- [Exercise]:
Using the email about running OpenBSD on a Mac, answer these short questions.
1. Which apparently replaced the inaccessible, incomplete gem(4) found on one of the machines?
2. About how many OpenBSD machines running on i386 and amd64 are mentioned?
3. Who now turn their noses up at "these machines"?

- [Selected extract]:
Hi Nick,
Thanks for looking at this...
Nick Holland wrote:
Keep in mind the Macs are basically closed, secretive hardware, supported
by a closed, secretive OS provided by the same vendor...so they can stick
workarounds in for odd hardware quirks that no one else knows about (and
they do have some odd hardware quirks...like the inaccessible, incomplete
gem(4) found on one of my machines...that apparently was replaced by an
on-board dc(4)...???)
I am well aware of this-- we have about two dozen OpenBSD machines
running on i386 and amd64. They run great, and when we have issues,
they're usually very easy to track down. However, it pains me to have
this machine sitting around doing nothing (our designers now turn their
noses up at these machines), so I thought I'd poke around with it
again. May not be worth it, but we'll see!

- [Supplied entries]:
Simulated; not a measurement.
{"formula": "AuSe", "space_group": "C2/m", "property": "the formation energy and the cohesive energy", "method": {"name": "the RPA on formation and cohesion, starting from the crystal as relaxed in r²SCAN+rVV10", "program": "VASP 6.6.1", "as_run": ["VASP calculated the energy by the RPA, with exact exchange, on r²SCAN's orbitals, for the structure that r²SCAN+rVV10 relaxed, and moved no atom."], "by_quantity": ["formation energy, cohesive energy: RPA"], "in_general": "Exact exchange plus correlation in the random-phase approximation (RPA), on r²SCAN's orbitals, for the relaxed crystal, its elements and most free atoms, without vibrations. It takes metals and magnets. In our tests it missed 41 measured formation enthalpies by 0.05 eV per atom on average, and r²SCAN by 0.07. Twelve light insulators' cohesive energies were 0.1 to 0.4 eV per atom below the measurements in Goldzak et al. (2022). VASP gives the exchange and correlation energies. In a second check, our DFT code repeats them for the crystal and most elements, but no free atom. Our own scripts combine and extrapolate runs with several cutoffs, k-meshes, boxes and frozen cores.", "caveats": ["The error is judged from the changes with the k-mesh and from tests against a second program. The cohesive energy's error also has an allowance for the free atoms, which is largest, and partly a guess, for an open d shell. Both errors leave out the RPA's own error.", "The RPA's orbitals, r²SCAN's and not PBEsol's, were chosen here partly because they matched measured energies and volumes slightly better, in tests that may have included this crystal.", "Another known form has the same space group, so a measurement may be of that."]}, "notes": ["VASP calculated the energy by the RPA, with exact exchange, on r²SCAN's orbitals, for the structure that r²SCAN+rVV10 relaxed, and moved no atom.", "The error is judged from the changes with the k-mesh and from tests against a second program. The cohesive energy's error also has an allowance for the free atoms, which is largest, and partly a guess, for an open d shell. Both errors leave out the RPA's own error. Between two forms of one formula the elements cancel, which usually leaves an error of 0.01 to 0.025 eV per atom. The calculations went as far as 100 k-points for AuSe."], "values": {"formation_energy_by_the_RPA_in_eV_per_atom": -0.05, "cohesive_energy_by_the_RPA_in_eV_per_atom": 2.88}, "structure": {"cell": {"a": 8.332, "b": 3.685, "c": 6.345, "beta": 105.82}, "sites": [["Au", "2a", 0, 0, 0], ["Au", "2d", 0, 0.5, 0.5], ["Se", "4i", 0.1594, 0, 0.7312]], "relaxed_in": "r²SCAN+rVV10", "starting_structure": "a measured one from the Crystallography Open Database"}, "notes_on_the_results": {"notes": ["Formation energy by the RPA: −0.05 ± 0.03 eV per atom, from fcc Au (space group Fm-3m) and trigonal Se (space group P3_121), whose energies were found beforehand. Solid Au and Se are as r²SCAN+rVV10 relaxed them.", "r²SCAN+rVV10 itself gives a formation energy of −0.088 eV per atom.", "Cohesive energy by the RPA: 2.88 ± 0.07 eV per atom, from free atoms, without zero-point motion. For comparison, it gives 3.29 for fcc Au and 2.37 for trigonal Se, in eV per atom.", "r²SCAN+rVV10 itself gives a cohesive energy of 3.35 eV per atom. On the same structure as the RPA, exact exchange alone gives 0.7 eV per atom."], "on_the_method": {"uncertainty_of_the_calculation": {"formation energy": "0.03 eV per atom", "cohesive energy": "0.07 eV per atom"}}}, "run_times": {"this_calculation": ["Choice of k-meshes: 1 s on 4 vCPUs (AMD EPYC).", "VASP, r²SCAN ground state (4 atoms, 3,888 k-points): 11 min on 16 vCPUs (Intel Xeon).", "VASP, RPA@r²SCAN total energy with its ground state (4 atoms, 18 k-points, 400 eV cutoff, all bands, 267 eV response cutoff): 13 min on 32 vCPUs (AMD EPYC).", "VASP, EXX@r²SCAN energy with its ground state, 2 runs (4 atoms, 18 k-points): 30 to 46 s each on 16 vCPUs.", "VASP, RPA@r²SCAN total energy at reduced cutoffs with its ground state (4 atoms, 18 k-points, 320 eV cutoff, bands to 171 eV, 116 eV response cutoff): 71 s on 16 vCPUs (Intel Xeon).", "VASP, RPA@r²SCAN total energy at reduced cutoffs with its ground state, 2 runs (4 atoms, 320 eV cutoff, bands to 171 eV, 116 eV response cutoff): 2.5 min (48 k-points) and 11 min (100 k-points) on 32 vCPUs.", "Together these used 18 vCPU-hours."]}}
---
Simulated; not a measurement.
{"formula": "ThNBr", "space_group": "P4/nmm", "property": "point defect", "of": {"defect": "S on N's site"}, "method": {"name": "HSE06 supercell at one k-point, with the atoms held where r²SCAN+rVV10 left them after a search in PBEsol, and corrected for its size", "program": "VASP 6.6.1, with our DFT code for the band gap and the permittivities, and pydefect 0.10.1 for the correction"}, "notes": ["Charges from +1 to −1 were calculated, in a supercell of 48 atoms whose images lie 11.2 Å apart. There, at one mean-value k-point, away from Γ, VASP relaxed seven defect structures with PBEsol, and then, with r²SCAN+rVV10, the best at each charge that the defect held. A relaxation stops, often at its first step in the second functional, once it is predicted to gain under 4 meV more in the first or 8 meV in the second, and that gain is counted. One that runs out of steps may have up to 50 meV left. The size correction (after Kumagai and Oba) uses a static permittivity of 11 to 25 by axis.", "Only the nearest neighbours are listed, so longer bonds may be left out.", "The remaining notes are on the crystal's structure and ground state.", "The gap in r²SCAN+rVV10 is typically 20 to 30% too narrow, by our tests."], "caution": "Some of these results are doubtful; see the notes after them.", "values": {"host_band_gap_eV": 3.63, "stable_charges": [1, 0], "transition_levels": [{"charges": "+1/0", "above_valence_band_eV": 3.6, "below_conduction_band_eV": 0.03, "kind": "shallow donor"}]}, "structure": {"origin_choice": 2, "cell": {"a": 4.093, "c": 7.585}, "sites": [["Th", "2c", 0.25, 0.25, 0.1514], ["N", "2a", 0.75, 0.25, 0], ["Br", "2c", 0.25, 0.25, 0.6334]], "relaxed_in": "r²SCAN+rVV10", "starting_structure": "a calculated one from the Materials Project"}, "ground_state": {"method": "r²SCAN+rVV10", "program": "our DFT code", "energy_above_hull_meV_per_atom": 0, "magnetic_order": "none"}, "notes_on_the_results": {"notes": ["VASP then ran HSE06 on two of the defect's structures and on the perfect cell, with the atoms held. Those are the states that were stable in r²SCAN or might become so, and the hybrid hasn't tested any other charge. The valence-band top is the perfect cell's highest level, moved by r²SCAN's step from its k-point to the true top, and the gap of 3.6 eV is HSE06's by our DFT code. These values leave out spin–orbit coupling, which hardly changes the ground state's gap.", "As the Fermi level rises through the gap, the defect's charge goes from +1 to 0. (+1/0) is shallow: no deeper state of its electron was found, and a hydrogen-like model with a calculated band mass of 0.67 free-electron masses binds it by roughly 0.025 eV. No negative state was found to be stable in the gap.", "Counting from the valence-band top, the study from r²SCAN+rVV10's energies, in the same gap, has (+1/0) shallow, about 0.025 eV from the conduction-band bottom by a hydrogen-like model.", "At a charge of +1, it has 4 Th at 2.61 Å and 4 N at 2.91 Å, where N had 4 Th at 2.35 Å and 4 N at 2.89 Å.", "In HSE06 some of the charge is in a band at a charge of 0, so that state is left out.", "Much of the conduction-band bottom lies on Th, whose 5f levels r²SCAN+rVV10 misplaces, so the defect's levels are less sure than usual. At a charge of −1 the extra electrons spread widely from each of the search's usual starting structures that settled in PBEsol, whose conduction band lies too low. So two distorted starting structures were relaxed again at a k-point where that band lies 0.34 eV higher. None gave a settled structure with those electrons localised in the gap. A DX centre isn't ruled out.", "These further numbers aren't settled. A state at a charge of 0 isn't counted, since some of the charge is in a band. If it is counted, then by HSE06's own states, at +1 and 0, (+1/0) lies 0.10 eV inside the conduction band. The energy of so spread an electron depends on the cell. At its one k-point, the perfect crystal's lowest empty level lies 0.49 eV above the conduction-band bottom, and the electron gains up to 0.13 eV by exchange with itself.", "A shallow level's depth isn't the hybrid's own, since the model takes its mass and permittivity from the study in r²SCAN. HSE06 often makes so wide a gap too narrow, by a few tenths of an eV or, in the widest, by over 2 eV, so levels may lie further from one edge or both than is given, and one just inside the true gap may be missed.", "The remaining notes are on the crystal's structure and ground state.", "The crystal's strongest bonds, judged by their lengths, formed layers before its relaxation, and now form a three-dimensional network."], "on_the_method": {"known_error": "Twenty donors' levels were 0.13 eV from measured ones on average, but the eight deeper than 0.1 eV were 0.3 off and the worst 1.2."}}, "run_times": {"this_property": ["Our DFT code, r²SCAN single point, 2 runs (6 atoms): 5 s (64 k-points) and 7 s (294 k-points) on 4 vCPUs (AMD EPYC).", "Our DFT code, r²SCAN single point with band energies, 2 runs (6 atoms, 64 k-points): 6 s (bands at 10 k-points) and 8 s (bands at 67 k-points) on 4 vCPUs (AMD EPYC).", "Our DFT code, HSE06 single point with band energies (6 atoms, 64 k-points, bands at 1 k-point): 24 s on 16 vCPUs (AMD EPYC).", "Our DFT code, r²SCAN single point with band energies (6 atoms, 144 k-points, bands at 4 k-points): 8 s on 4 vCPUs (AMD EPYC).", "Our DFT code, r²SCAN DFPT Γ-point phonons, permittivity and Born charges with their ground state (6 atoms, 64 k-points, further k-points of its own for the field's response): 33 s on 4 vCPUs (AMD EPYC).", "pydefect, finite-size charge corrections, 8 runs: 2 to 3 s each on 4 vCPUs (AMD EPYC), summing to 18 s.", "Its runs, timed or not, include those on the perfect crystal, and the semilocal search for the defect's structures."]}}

- [Task response]:
1. An on-board dc(4).
2. About two dozen.
3. The designers.